§ **Assignment**: Could you filter the listing for lines with the word "rigidity" and return them?

Given data: Begin

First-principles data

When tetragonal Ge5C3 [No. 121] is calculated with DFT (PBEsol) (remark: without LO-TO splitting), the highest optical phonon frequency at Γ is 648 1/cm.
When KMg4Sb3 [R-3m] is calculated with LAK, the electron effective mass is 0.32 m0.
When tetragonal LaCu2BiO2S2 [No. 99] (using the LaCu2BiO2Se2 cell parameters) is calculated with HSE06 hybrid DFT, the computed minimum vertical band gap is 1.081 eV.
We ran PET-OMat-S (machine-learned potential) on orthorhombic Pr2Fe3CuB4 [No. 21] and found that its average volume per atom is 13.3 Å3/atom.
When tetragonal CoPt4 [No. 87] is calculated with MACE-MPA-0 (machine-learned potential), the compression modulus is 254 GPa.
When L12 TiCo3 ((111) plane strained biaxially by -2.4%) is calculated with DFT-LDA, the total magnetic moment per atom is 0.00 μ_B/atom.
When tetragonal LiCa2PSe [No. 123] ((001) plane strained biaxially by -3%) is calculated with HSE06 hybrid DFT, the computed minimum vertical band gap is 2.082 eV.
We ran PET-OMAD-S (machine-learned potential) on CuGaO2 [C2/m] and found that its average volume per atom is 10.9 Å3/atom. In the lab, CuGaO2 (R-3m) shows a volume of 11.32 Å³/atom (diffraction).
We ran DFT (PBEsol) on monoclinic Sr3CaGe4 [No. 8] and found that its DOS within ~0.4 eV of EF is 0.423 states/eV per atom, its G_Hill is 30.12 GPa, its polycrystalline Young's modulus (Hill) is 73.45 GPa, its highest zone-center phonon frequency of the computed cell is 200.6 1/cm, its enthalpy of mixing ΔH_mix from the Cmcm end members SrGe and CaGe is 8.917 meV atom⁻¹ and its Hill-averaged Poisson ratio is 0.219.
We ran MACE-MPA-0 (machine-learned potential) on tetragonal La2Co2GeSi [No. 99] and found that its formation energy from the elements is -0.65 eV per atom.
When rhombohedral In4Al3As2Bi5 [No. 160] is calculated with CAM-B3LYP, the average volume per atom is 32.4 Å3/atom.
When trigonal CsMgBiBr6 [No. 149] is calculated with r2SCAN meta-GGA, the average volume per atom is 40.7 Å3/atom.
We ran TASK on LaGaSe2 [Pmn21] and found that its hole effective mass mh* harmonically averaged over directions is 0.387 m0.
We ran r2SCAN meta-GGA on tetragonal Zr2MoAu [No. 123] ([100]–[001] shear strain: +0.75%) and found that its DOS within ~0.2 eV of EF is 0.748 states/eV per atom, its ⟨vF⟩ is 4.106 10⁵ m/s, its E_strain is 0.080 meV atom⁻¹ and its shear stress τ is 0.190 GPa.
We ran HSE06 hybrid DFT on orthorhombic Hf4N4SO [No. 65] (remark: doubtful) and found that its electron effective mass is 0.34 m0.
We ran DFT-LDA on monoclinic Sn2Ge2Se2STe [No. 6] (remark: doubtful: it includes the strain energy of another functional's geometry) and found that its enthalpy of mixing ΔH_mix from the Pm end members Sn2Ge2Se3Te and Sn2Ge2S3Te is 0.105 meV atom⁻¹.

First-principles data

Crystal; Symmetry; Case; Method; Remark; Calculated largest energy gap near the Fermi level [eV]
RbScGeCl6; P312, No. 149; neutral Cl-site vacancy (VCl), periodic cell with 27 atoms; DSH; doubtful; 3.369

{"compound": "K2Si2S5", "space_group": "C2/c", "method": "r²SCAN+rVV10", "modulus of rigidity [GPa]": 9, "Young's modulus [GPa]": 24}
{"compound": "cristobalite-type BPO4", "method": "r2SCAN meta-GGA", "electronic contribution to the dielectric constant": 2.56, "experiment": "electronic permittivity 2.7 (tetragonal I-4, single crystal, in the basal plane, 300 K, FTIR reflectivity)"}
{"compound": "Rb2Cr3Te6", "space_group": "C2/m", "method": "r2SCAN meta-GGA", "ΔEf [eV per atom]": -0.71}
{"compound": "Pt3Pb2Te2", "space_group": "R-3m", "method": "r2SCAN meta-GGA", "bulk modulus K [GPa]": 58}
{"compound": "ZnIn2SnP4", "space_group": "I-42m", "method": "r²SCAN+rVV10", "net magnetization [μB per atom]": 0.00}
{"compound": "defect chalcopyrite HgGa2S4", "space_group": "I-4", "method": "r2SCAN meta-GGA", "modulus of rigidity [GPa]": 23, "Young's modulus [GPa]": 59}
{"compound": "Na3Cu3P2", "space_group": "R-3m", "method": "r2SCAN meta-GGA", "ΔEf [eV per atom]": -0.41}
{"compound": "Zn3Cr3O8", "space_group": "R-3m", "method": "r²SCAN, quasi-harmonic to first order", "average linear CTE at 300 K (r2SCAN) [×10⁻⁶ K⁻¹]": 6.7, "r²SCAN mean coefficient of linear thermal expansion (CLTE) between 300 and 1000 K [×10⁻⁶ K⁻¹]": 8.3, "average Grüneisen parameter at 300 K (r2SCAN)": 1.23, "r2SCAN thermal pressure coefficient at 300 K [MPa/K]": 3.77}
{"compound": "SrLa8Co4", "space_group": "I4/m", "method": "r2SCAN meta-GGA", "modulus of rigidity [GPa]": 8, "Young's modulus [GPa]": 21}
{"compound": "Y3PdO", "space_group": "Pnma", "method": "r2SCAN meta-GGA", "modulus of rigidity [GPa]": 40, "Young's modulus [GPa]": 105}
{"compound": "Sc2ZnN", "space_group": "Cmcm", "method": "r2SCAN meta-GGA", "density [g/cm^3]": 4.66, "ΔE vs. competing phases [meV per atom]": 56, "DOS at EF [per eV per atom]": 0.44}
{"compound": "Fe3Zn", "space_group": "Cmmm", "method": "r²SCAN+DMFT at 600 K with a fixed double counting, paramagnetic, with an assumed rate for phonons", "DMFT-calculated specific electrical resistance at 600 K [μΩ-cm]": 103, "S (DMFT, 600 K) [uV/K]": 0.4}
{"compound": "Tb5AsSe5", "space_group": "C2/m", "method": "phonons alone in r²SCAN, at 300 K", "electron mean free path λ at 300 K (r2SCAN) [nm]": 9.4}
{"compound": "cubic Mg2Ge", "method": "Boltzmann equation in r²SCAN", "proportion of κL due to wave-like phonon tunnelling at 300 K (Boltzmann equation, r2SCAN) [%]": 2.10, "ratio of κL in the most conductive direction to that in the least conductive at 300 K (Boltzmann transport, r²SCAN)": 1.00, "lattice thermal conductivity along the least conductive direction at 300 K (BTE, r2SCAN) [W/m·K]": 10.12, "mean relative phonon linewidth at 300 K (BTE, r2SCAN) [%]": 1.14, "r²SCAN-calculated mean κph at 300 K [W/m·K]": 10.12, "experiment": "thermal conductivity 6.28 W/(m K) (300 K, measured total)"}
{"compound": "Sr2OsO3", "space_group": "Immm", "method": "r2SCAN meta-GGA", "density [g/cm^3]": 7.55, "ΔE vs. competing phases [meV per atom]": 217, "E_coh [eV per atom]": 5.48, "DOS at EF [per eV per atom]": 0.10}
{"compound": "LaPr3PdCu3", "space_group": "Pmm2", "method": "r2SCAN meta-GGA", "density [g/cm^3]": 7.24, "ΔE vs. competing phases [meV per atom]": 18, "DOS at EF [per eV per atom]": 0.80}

Given data: End

§ **Your solution**:
{"compound": "K2Si2S5", "space_group": "C2/c", "method": "r²SCAN+rVV10", "modulus of rigidity [GPa]": 9, "Young's modulus [GPa]": 24}
{"compound": "defect chalcopyrite HgGa2S4", "space_group": "I-4", "method": "r2SCAN meta-GGA", "modulus of rigidity [GPa]": 23, "Young's modulus [GPa]": 59}
{"compound": "SrLa8Co4", "space_group": "I4/m", "method": "r2SCAN meta-GGA", "modulus of rigidity [GPa]": 8, "Young's modulus [GPa]": 21}
{"compound": "Y3PdO", "space_group": "Pnma", "method": "r2SCAN meta-GGA", "modulus of rigidity [GPa]": 40, "Young's modulus [GPa]": 105}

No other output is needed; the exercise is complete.